1. For many real world applications, performance doesn't matter that much. For example, any kind of scripts, automation, tools, scientific programs, etc generally are not real-time, meaning if they have to run for some time, it's not a big deal. If you are running an automated script for some office process for example, it doesn't matter if it runs for 3 minutes or 15 minutes in most cases, because it will be running in the background.

And for many it does. And when it doesn't you can still use the other languages.
Quite often, something (another program)/somebody is waiting for the result of your automated script somewhere, and those 12 minutes mean the world.
I think saying that non-real-time programs don't have latency needs is a fallacy :)


2. Modern hardware is extremely powerful, with CPUs being able to do something on the order of billions of operations per second.
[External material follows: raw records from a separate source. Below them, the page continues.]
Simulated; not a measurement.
{"formula": "HfZr2Mn9", "space_group": "P3m1", "property": "magnetic ground state among collinear orders", "method": {"name": "r²SCAN", "program": "dft", "known_error": "On metals of V to Ni other than oxides and halides in our tests, it told rightly whether a magnet has a net moment or is an antiferromagnet in 82 of 96, made strong magnets' net moments 14% too large on average, and gave moments to 13 of 22 that have no magnetic order. Its competing phases and elements may have used any of our builds. Put on one zero, their energies agreed within 0.13 meV per atom in nine of ten, but about one magnetic run in fifty ended in another state."}, "notes": ["The moments are spins alone, and a site's is that within a sphere whose radius is about 0.4 of its atom's shortest bond.", "A label such as Zr1 counts that element's sites, in the structure's order.", "The values with spin–orbit coupling rest on a further run, with no atom moved and the spins started along c. All the others leave it out.", "Plain r²SCAN's moments in the antiferromagnetic metals that we tested were about right where the measured ones are large, but 1 to 2 μB too high where those are about 2 μB or less. Plain r²SCAN also gives moments, small or large, to many metals that have no magnetic order.", "r²SCAN's large moments on Mn made several metals' volumes over 5% too large in our tests."], "caution": "Some of these results are doubtful; see the notes after them.", "structure": {"cell": {"a": 5.177, "c": 8.244}, "sites": [["Hf", "1a", 0, 0, 0], ["Zr", "1b", "1/3", "2/3", 0.1463], ["Zr", "1b", "1/3", "2/3", 0.5115], ["Mn", "1a", 0, 0, 0.6379], ["Mn", "1c", "2/3", "1/3", 0.0752], ["Mn", "1c", "2/3", "1/3", 0.5767], ["Mn", "3d", 0.4953, 0.5047, 0.8243], ["Mn", "3d", 0.8378, 0.1622, 0.3246]], "relaxed_in": "r²SCAN", "starting_structure": "a calculated one, made by putting other elements into a structure from the Materials Project or the Crystallography Open Database and relaxing it with the learned potential PET-OMat"}, "values": {"magnetic_order": "antiferromagnetic", "kind_of_order_is_decided_in_this_method": true, "net_moment_μB_per_formula_unit": 0.0, "site_moments_μB": {"Hf": [0.15, -0.15], "Zr1": [0.26, -0.26], "Zr2": [0.25, -0.25], "Mn1": [4.04, -4.04], "Mn2": [3.2, -3.2], "Mn3": [3.29, -3.29], "Mn4": [3.33, -3.33, 3.22, -3.22], "Mn5": [3.27, -3.27, 3.17, -3.17]}, "with_spin_orbit": {"sizes_of_spin_moments_μB": {"Hf": 0.15, "Zr": 0.26, "Mn": {"from": 3.16, "to": 4.04}}}, "without_it_on_the_same_k_points": {"sizes_of_spin_moments_μB": {"Hf": 0.15, "Zr": 0.26, "Mn": {"from": 3.17, "to": 4.04}}}, "list_of_orders": [{"order": "the ground state's order (spins opposed in 2/3 of the Mn4–Mn4 pairs at 2.49 Å, all of the Mn3–Mn4 pairs at 2.56 Å and none of the Mn4–Mn5 pairs at 4.45 Å)", "energy_meV_per_magnetic_atom": -199}, {"order": "spins opposed in 2/3 of the Mn4–Mn4 pairs at 2.49 Å, 2/3 of the Mn3–Mn4 pairs at 2.56 Å and 1/3 of the Mn4–Mn5 pairs at 4.45 Å", "energy_meV_per_magnetic_atom": -185}, {"order": "spins opposed in 2/3 of the Mn4–Mn4 pairs at 2.49 Å, 2/3 of the Mn3–Mn4 pairs at 2.56 Å and 2/3 of the Mn4–Mn5 pairs at 4.45 Å", "energy_meV_per_magnetic_atom": -180}, {"order": "parallel spins on Mn1, Mn2, Mn3, Mn4 and Mn5 with Hf, Zr1 and Zr2 opposed", "energy_meV_per_magnetic_atom": 0}]}, "ground_state": {"method": "r²SCAN", "program": "dft", "energy_above_hull_meV_per_atom": 36}, "notes_on_the_results": {"notes": ["By their coarse meshes of k-points, the list's energies can be several meV off.", "Spins are opposed in 2/3 of the Mn4–Mn4 pairs at 2.52 Å and in 2/3 of the Mn5–Mn5 pairs at 2.52 Å.", "This is the lowest state found from 94 collinear starts. The list's distances and energies, per Mn, are from rougher runs with fewer k-points, on one structure close to the final one. With the two compared states relaxed and with the full k-points, this state lies 192 meV per Mn below the state whose large Mn spins are parallel. The list leaves out further states, from −180 up.", "By our own fit to the orders' energies, the couplings compete. So a non-collinear order, which this search leaves out, may be lower.", "In its magnetic order, a distortion strains the crystal by up to 1.1% and shifts atoms by up to 0.07 Å, which is averaged out in the structure that is given."]}}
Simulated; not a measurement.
{"formula": "Sr2Rh2Zn15", "space_group": "R-3m", "property": "relaxed structure and formation energy", "method": {"name": "r²SCAN", "program": "dft", "known_error": "On alloys and other crystals with few anions or none in our tests, it missed measured formation enthalpies by 0.05 eV per atom and volumes by 1.5% on average. Its competing phases and elements may have used any of our builds. Put on one zero, their energies agreed within 0.13 meV per atom in nine of ten, but about one magnetic run in fifty ended in another state."}, "notes": ["A learned potential took the relaxation's first steps, and DFT finished it. No distortion of lower symmetry was looked for, except any that an order of spins or orbitals brings, so the crystal may be unstable against one.", "The hull is built from a list of measured and predicted phases of these elements, in the same method. Most of those were relaxed by a learned potential and then loosely by DFT, which in a few left the potential's cell as it was.", "In our tests the cohesive energies of 22 transition metals missed by 0.4 eV per atom on average, and a compound carries its elements' errors in proportion.", "The states at the Fermi level are averaged over about 0.1 eV.", "A label such as Zn1 counts that element's sites, in the structure's order.", "The formation energy is relative to fcc Sr (ferromagnetic in r²SCAN, unlike the real metal; the moments lower that metal by about 8 meV per Sr atom), fcc Rh and hcp Zn.", "Our list of phases has no other structure of this formula, so none was compared."], "structure": {"cell": {"a": 9.063, "c": 13.069}, "sites": [["Sr", "6c", 0, 0, 0.3417], ["Rh", "6c", 0, 0, 0.1055], ["Zn", "9d", 0.5, 0, 0.5], ["Zn", "18f", 0.278, 0, 0], ["Zn", "18h", 0.1621, 0.8379, 0.1793]], "relaxed_in": "r²SCAN", "before_relaxation": {"source": "a calculated one from the Alexandria database", "space_group": "R-3m", "cell": {"a": 9.163, "c": 13.303}, "sites": [["Sr", "6c", 0, 0, 0.3401], ["Rh", "6c", 0, 0, 0.1063], ["Zn", "9d", 0.5, 0, 0.5], ["Zn", "18f", 0.2792, 0, 0], ["Zn", "18h", 0.1627, 0.8373, 0.1805]]}}, "values": {"formation_energy_eV_per_atom": -0.256, "energy_above_hull_meV_per_atom": 59, "cohesive_energy_eV_per_atom": 2.18, "band_gap_eV": 0.0, "states_at_fermi_level_per_eV_per_atom": 0.38, "unenhanced_sommerfeld_coefficient_mJ_per_K2_per_mol_of_atoms": 0.89, "density_g_per_cm3": 7.3, "volume_Å3_per_atom": 16.31, "magnetic_order": "none", "dimensions_of_bonding": 3, "is_polar": false, "nearest_neighbours_Å": {"Zn–Zn": 2.52, "Rh–Zn": 2.72, "Sr–Rh": 3.09}, "neighbours": {"Sr": "1 Rh at 3.09 Å and 18 Zn at 3.29 to 3.49 Å", "Rh": "12 Zn (3 at 2.72, 3 at 2.74 and 6 at 2.87 Å), 1 Rh at 2.76 Å and 1 Sr at 3.09 Å", "Zn1": "8 Zn (4 at 2.55 and 4 at 2.59 Å), 2 Rh at 2.74 Å and 2 Sr at 3.48 Å [icosahedron]", "Zn2": "8 Zn at 2.52 to 2.85 Å, 2 Rh at 2.87 Å and 2 Sr at 3.30 Å [distorted icosahedron]", "Zn3": "8 Zn at 2.59 to 2.85 Å, 1 Rh at 2.72 Å and 3 Sr (1 at 3.29, 1 at 3.31 and 1 at 3.49 Å) [distorted icosahedron]"}, "lowest_mixture_of_other_formulas": [{"formula": "SrZn5", "space_group": "Pnma", "share_of_atoms": 0.632, "formation_energy_eV_per_atom": -0.26, "structure_is_from": "the Materials Project"}, {"formula": "Rh2Zn5", "space_group": "Pbam", "share_of_atoms": 0.368, "formation_energy_eV_per_atom": -0.411, "structure_is_by_analogy": true}], "energy_above_that_mixture_meV_per_atom": 59}, "notes_on_the_results": {"notes": ["No lower state came from starting with parallel or opposed spins."]}, "run_times": {"relaxation_and_ground_state": ["The learned potential PET-MAD, first guess at the structure, which DFT may not use (19 atoms): 12 s on 4 vCPUs (Intel Xeon).", "r²SCAN single point, 3 runs (19 atoms): from 10 s (108 k-points, light settings) to 29 s (32 k-points, spin-polarised) on 4 vCPUs (AMD EPYC), summing to 54 s.", "r²SCAN single point, 8 runs: from 9 s (19 atoms, 108 k-points, spin-polarised, light settings) to 38 s (38 atoms, 64 k-points, spin-polarised, light settings) on 16 vCPUs, summing to 2.2 min.", "r²SCAN relaxation (19 atoms, 112 k-points, 5 steps): 8 s on 16 vCPUs (AMD EPYC).", "r²SCAN single point with band energies (19 atoms, 175 k-points, bands at 98 k-points): 10 s on 16 vCPUs (AMD EPYC).", "Together these used 45 vCPU-minutes."]}}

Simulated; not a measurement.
{"formula": "Ba2GeSe2S2", "space_group": "P2_1/m", "property": "relaxed structure and formation energy", "method": {"name": "r²SCAN+rVV10", "program": "dft", "known_error": "On compounds with a large volume per atom in our tests, it missed measured formation enthalpies by 0.06 eV per atom and volumes by 1.7% on average. Its competing phases and elements may have used any of our builds. Put on one zero, their energies agreed within 0.13 meV per atom in nine of ten, but about one magnetic run in fifty ended in another state."}, "notes": ["A learned potential took the relaxation's first steps, and DFT finished it. No distortion of lower symmetry was looked for, except any that an order of spins or orbitals brings, so the crystal may be unstable against one.", "The hull is built from a list of measured and predicted phases of these elements, in the same method. Most of those were relaxed by a learned potential and then loosely by DFT, which in a few left the potential's cell as it was.", "A label such as Ba1 counts that element's sites, in the structure's order.", "The formation energy is relative to bcc Ba, diamond Ge, trigonal Se and orthorhombic S₈.", "Our list of phases has no other structure of this formula, so none was compared.", "The gap in r²SCAN+rVV10 is typically 20 to 30% too narrow, by our tests."], "structure": {"cell": {"a": 6.955, "b": 6.854, "c": 8.992, "beta": 108.91}, "sites": [["Ba", "2e", 0.211, 0.25, 0.0464], ["Ba", "2e", 0.2632, 0.25, 0.5682], ["Ge", "2e", 0.7918, 0.25, 0.208], ["Se", "2e", 0.592, 0.25, 0.3745], ["Se", "2e", 0.6297, 0.25, 0.9336], ["S", "4f", 0.0013, 0.0031, 0.734]], "relaxed_in": "r²SCAN+rVV10", "before_relaxation": {"source": "a calculated one from the Open Quantum Materials Database", "space_group": "P2_1/m", "cell": {"a": 7.161, "b": 6.939, "c": 9.049, "beta": 108.34}, "sites": [["Ba", "2e", 0.218, 0.25, 0.0503], ["Ba", "2e", 0.2538, 0.25, 0.5627], ["Ge", "2e", 0.7866, 0.25, 0.2039], ["Se", "2e", 0.5945, 0.25, 0.3766], ["Se", "2e", 0.6234, 0.25, 0.9309], ["S", "4f", 0.0098, 0.0015, 0.7392]]}}, "values": {"formation_energy_eV_per_atom": -1.687, "energy_above_hull_meV_per_atom": 0, "cohesive_energy_eV_per_atom": 4.55, "band_gap_eV": 2.27, "gap_is_direct": true, "least_direct_gap_eV": 2.27, "density_g_per_cm3": 4.66, "volume_Å3_per_atom": 28.96, "magnetic_order": "none", "dimensions_of_bonding": 3, "is_polar": false, "nearest_neighbours_Å": {"Ge–S": 2.21, "Ge–Se": 2.35, "Ba–S": 3.19}, "neighbours": {"Ba1": "4 S (2 at 3.20 and 2 at 3.31 Å), 5 Se at 3.26 to 3.84 Å and 2 Ge at 3.65 and 3.82 Å", "Ba2": "4 S (2 at 3.19 and 2 at 3.25 Å) and 4 Se (1 at 3.29, 1 at 3.44 and 2 at 3.56 Å)", "Ge": "2 S at 2.21 Å and 2 Se at 2.35 and 2.36 Å [GeS₂Se₂ tetrahedron, angles 104 to 119°]", "Se1": "1 Ge at 2.35 Å and 4 Ba (1 at 3.26, 1 at 3.29 and 2 at 3.56 Å)", "Se2": "1 Ge at 2.36 Å and 5 Ba at 3.38 to 3.84 Å", "S": "1 Ge at 2.21 Å and 4 Ba at 3.19 to 3.31 Å"}, "lowest_mixture_of_other_formulas": [{"formula": "Ba2GeS4", "space_group": "P2_1/m", "share_of_atoms": 0.5, "formation_energy_eV_per_atom": -1.738, "structure_is_by_analogy": true}, {"formula": "Ba2GeSe4", "space_group": "P2_1/m", "share_of_atoms": 0.5, "formation_energy_eV_per_atom": -1.604, "structure_is_from": "the Materials Project"}], "energy_above_that_mixture_meV_per_atom": -16}, "notes_on_the_results": {"notes": ["Through its 5 Se and 4 S, Ba1 shares faces with 4 Ba and 1 Ge, edges with 4 Ba and 3 Ge, and corners with 9 Ba. Through its 4 Se and 4 S, Ba2 shares faces with 2 Ba, edges with 6 Ba and 3 Ge, and corners with 7 Ba and 2 Ge. Through its 2 Se and 2 S, Ge shares a face with 1 Ba, edges with 6 Ba, and corners with 2 Ba.", "The Ba₂GeS₄ in the mixture lies 16 meV per atom below a measured form, which is in space group Pnma (COD 1538526).", "The relaxed crystal is itself among the listed phases, one from OQMD.", "No moments survive from a start with parallel spins.", "The band gap is direct, at Γ."]}, "run_times": {"relaxation_and_ground_state": ["The learned potential PET-MAD, first guess at the structure, which DFT may not use (14 atoms): 14 s on 4 vCPUs (AMD EPYC).", "r²SCAN+rVV10 single point (14 atoms, 24 k-points, spin-polarised): 35 s on 4 vCPUs (AMD EPYC).", "r²SCAN+rVV10 single point (14 atoms, 96 k-points): 12 s on 16 vCPUs (AMD EPYC).", "r²SCAN+rVV10 relaxation (14 atoms, 24 k-points, 7 steps): 12 s on 16 vCPUs (AMD EPYC).", "r²SCAN+rVV10 single point with band energies (14 atoms, 24 k-points, bands at 75 k-points): 14 s on 16 vCPUs (AMD EPYC).", "r²SCAN+rVV10 single point with band energies (14 atoms, 24 k-points, bands at 5 k-points): 17 s on 4 vCPUs (AMD EPYC).", "Together these used 15 vCPU-minutes."]}}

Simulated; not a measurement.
{"formula": "Sc4Mo2C3S3", "space_group": "C2/c", "property": "relaxed structure and formation energy", "method": {"name": "r²SCAN", "program": "dft", "known_error": "On compounds other than oxides and halides in our tests, it missed measured formation enthalpies by 0.06 eV per atom and volumes by 1.6% on average. Its competing phases and elements may have used any of our builds. Put on one zero, their energies agreed within 0.13 meV per atom in nine of ten, but about one magnetic run in fifty ended in another state."}, "notes": ["A learned potential took the relaxation's first steps, and DFT finished it. No distortion of lower symmetry was looked for, except any that an order of spins or orbitals brings, so the crystal may be unstable against one.", "The hull is built from a list of measured and predicted phases of these elements, in the same method. Most of those were relaxed by a learned potential and then loosely by DFT, which in a few left the potential's cell as it was.", "In our tests the cohesive energies of 22 transition metals missed by 0.4 eV per atom on average, and a compound carries its elements' errors in proportion.", "A label such as Sc1 counts that element's sites, in the structure's order.", "Our list of phases has no other structure of this formula, so none was compared."], "caution": "Some of these results are doubtful; see the notes after them.", "structure": {"cell": {"a": 9.98, "b": 5.799, "c": 12.124, "beta": 105.55}, "sites": [["Sc", "8f", 0.119, 0.0737, 0.1062], ["Sc", "8f", 0.2102, 0.088, 0.3936], ["Mo", "8f", 0.0638, 0.4093, 0.9158], ["C", "4c", 0.25, 0.25, 0], ["C", "8f", 0.0796, 0.2608, 0.4999], ["S", "4e", 0, 0.8922, 0.25], ["S", "8f", 0.1585, 0.4255, 0.2511]], "relaxed_in": "r²SCAN", "before_relaxation": {"source": "a calculated one from the Open Quantum Materials Database", "space_group": "C2/c", "cell": {"a": 9.964, "b": 5.787, "c": 12.184, "beta": 105.48}, "sites": [["Sc", "8f", 0.1189, 0.0737, 0.1062], ["Sc", "8f", 0.2102, 0.0877, 0.3936], ["Mo", "8f", 0.0631, 0.4097, 0.915], ["C", "4c", 0.25, 0.25, 0], ["C", "8f", 0.0798, 0.2606, 0.5], ["S", "4e", 0, 0.8915, 0.25], ["S", "8f", 0.158, 0.4258, 0.251]]}}, "values": {"formation_energy_eV_per_atom": -1.233, "energy_above_hull_meV_per_atom": 70, "cohesive_energy_eV_per_atom": 6.16, "band_gap_eV": 0.0, "states_at_fermi_level_per_eV_per_atom": 0.08, "unenhanced_sommerfeld_coefficient_mJ_per_K2_per_mol_of_atoms": 0.19, "density_g_per_cm3": 4.95, "volume_Å3_per_atom": 14.08, "magnetic_order": "none", "dimensions_of_bonding": 3, "is_polar": false, "nearest_neighbours_Å": {"Mo–C": 2.08, "Sc–C": 2.29, "Sc–S": 2.57}, "neighbours": {"Sc1 and Sc2": "3 C at 2.29 to 2.32 Å, 3 S at 2.57 to 2.65 Å, 4 Mo at 2.95 to 3.48 Å and 6 Sc at 3.10 to 3.43 Å [ScC₃S₃ octahedron, angles 82 to 96°]", "Mo": "3 C (1 at 2.08 and 2 at 2.15 Å), 3 S (2 at 2.61 and 1 at 2.74 Å), 1 Mo at 2.88 Å and 8 Sc at 2.95 to 3.48 Å [MoC₃S₃ octahedron, angles 72 to 103°]", "C1": "2 Mo at 2.08 Å (180° apart) and 4 Sc (2 at 2.30 and 2 at 2.32 Å)", "C2": "2 Mo at 2.15 Å and 4 Sc (1 at 2.29, 1 at 2.30 and 2 at 2.32 Å)", "S1 and S2": "4 Sc at 2.57 to 2.65 Å and 2 Mo at 2.61 to 2.74 Å"}, "lowest_mixture_of_other_formulas": [{"formula": "Sc3CS2", "space_group": "C2/m", "share_of_atoms": 0.562, "formation_energy_eV_per_atom": -1.777, "structure_is_by_analogy": true}, {"formula": "MoC", "space_group": "P-6m2", "share_of_atoms": 0.292, "formation_energy_eV_per_atom": -0.159, "structure_is_from": "the Materials Project"}, {"formula": "Sc5S6", "space_group": "C2/m", "share_of_atoms": 0.115, "formation_energy_eV_per_atom": -2.213, "structure_is_from": "Alexandria"}, {"formula": "Mo2C", "space_group": "Pbcn", "share_of_atoms": 0.031, "formation_energy_eV_per_atom": -0.132, "structure_is_from": "the Materials Project"}], "energy_above_that_mixture_meV_per_atom": 70}, "notes_on_the_results": {"notes": ["The states at the Fermi level are averaged over about 0.1 eV. Its bands overlap so little that this average may be what gives it most of them, so they and the Sommerfeld coefficient are only rough.", "Through its 3 C and 3 S, each Sc shares a face with 1 Sc, edges with 5 Sc and 4 Mo, and corners with 5 Sc (Sc–C/S–Sc 128 to 180°) and 4 Mo. Through its 3 C and 3 S, Mo shares a face with 1 Mo, edges with 8 Sc and 1 Mo, and corners with 8 Sc and 1 Mo (Mo–C–Mo 180°).", "The formation energy is relative to hcp Sc (ferromagnetic in r²SCAN, unlike the real metal; the moments lower that metal by about 40 meV per Sc atom), bcc Mo, graphite and orthorhombic S₈.", "No lower state came from starting with parallel spins.", "It has no gap, as the valence and conduction bands overlap, by at least 0.20 eV.", "Its bands, in r²SCAN, touch or overlap only slightly, and that functional can close a real gap."]}, "run_times": {"relaxation_and_ground_state": ["The learned potential PET-MAD, first guess at the structure, which DFT may not use (24 atoms): 14 s on 4 vCPUs (AMD EPYC).", "r²SCAN single point (24 atoms, 30 k-points, spin-polarised): 33 s on 4 vCPUs (Intel Xeon).", "r²SCAN single point, 4 runs (24 atoms): from 6 s (96 k-points, light settings) to 19 s (288 k-points) on 16 vCPUs (AMD EPYC), summing to 49 s.", "r²SCAN relaxation (24 atoms, 144 k-points, 6 steps): 16 s on 16 vCPUs (AMD EPYC).", "r²SCAN single point with band energies, 3 runs (24 atoms, 144 k-points): from 12 s (bands at 11 k-points) to 31 s (bands at 219 k-points) on 16 vCPUs (AMD EPYC), summing to 56 s.", "Together these used 35 vCPU-minutes."]}}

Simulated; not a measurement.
{"formula": "MnFe2Ir5", "space_group": "Pbam", "property": "Mössbauer parameters", "of": {"nucleus": "193Ir"}, "method": {"name": "r²SCAN", "program": "our DFT code", "known_error": "In our tests its isomer shifts missed 7 measured ones by 0.12 mm/s on average, of a range of 2.5, but none was in an alloy."}, "notes": ["The parameters are for atoms at rest. They are calculated with harder PAW data than usual. Velocities are for the γ ray of 73 keV. The splitting has the sign of eQVzz, for the ground level's tabulated quadrupole moment Q of +751 mb (Stone, IAEA, INDC(NDS)-0833, 2021). A site's number counts its element's sites in the structure's order.", "The hyperfine field rests on the calculated magnetic order, leaves out its orbital and dipolar parts, which can be as large, and isn't given as a value. It has hardly been tested at this nucleus, and may be several times off.", "The isomer shift is against Ir metal, from the density at the nucleus by a straight line that is fitted to the measured shifts of 7 sites. So few sites make the known error itself unsure, and five of them are complex ions, which we calculated in salts of our own choice. We have compared this nucleus's splitting with measurement in only one oxide, where they agreed.", "Spin–orbit coupling is left out, which can move the gradients at and beside Ir. In our tests it moved some heavy elements' by next to nothing, and Bi's in Bi₂Se₃ by over half.", "The gradients are those of the magnetic state, whose order, uneven filling of the orbitals or slight distortion can give a site a gradient or an asymmetry that the structure's symmetry forbids.", "In our repeats, our DFT code's and VASP's largest splittings of this nucleus differed by over a quarter in 8 of 34 crystals.", "The remaining notes are on the crystal's structure and ground state.", "r²SCAN puts the magnetic metals Cr, Fe and Co too low in energy beside many of their compounds, so one that has been made can seem unstable, most of all where that element is among its competing phases.", "r²SCAN can give a metal moments that are too large, or that the real one lacks, and can choose the wrong order."], "values": {"sites": {"Ir1": {"isomer_shift_mm_per_s": 0.47, "contact_hyperfine_field_T": null}, "Ir2": {"isomer_shift_mm_per_s": 0.47, "contact_hyperfine_field_T": null}, "Ir3": {"isomer_shift_mm_per_s": 0.45, "contact_hyperfine_field_T": null}}, "mean_isomer_shift_mm_per_s": 0.47}, "structure": {"cell": {"a": 5.343, "b": 10.634, "c": 3.837}, "sites": [["Mn", "2a", 0, 0, 0], ["Fe", "4h", 0.2317, 0.3694, 0.5], ["Ir", "2c", 0, 0.5, 0], ["Ir", "4g", 0.0218, 0.7514, 0], ["Ir", "4h", 0.2319, 0.1201, 0.5]], "relaxed_in": "r²SCAN", "starting_structure": "a calculated one from the Alexandria database"}, "ground_state": {"method": "r²SCAN", "program": "our DFT code", "energy_above_hull_meV_per_atom": 50, "magnetic_order": "antiferromagnetic"}, "notes_on_the_results": {"notes": ["At Ir1 the calculation gives a contact hyperfine field of size 18.0 T.", "At Ir2 the calculation gives a contact hyperfine field of size 0.9 T.", "At Ir3 the calculation gives a contact hyperfine field of size 1.2 T.", "By Löwdin's projections, Ir1's d orbitals hold 8.01 electrons, and dxy + dx²−y² − (dxz + dyz)/2 − dz² is −0.11, with z along the axis of Vzz; Ir2's d orbitals hold 7.99 electrons, and dxy + dx²−y² − (dxz + dyz)/2 − dz² is +0.06, with z along the axis of Vzz; Ir3's d orbitals hold 8.02 electrons, and dxy + dx²−y² − (dxz + dyz)/2 − dz² is −0.09, with z along the axis of Vzz. These counts move charge from anions to cations, so they compare only between sites with like neighbours, and to about 0.03 electron. A positive imbalance makes Vzz more positive, but uneven p orbitals, which aren't counted, often outweigh it."]}, "run_times": {"this_property": ["Our DFT code, r²SCAN single point with electric field gradients (16 atoms, 840 k-points, spin-polarised, 800 eV cutoff): 8.1 min on 32 vCPUs (Intel Xeon).", "Our DFT code, r²SCAN single point with electric field gradients (16 atoms, 420 k-points, spin-polarised, 800 eV cutoff): 11 min on 16 vCPUs (Intel Xeon).", "Our DFT code, r²SCAN single point (16 atoms, 420 k-points, spin-polarised): 2.2 min on 16 vCPUs (Intel Xeon).", "Together these used 7.9 vCPU-hours."]}}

Meaning a benchmark test that shows that C++ is 40 times as fast as Python is meaningless in most real world applications, because a C++ program will finish in let's say 0.01 seconds, and a Python program finishing 40 times later, will finish in 0.4 seconds. Do you think anyone will notice the difference in the real world?

Or you're working with computers and you can do 40 times more computation-bound work in your work day.

3. Most real world slowness in programs comes not from the programming language but from other sources: IO, DB connections, Internet, or badly written code. These things will generally dwarf whatever performance differences there are between languages.
Agree about the "badly written code" part.

The stuff above might not apply to everything, I wouldn't use Python for truly fast code, e.g. 3D games or operating systems or those financial programs that need to submit transactions in fractions of a second or a website that serves tens of millions of hits daily, but for the vast majority of real world applications, Python speed is not a big issue.
I think you're downplaying it. IMO, Python is unsufferably slow and you have lots of high level languages that are more expressive AND much faster.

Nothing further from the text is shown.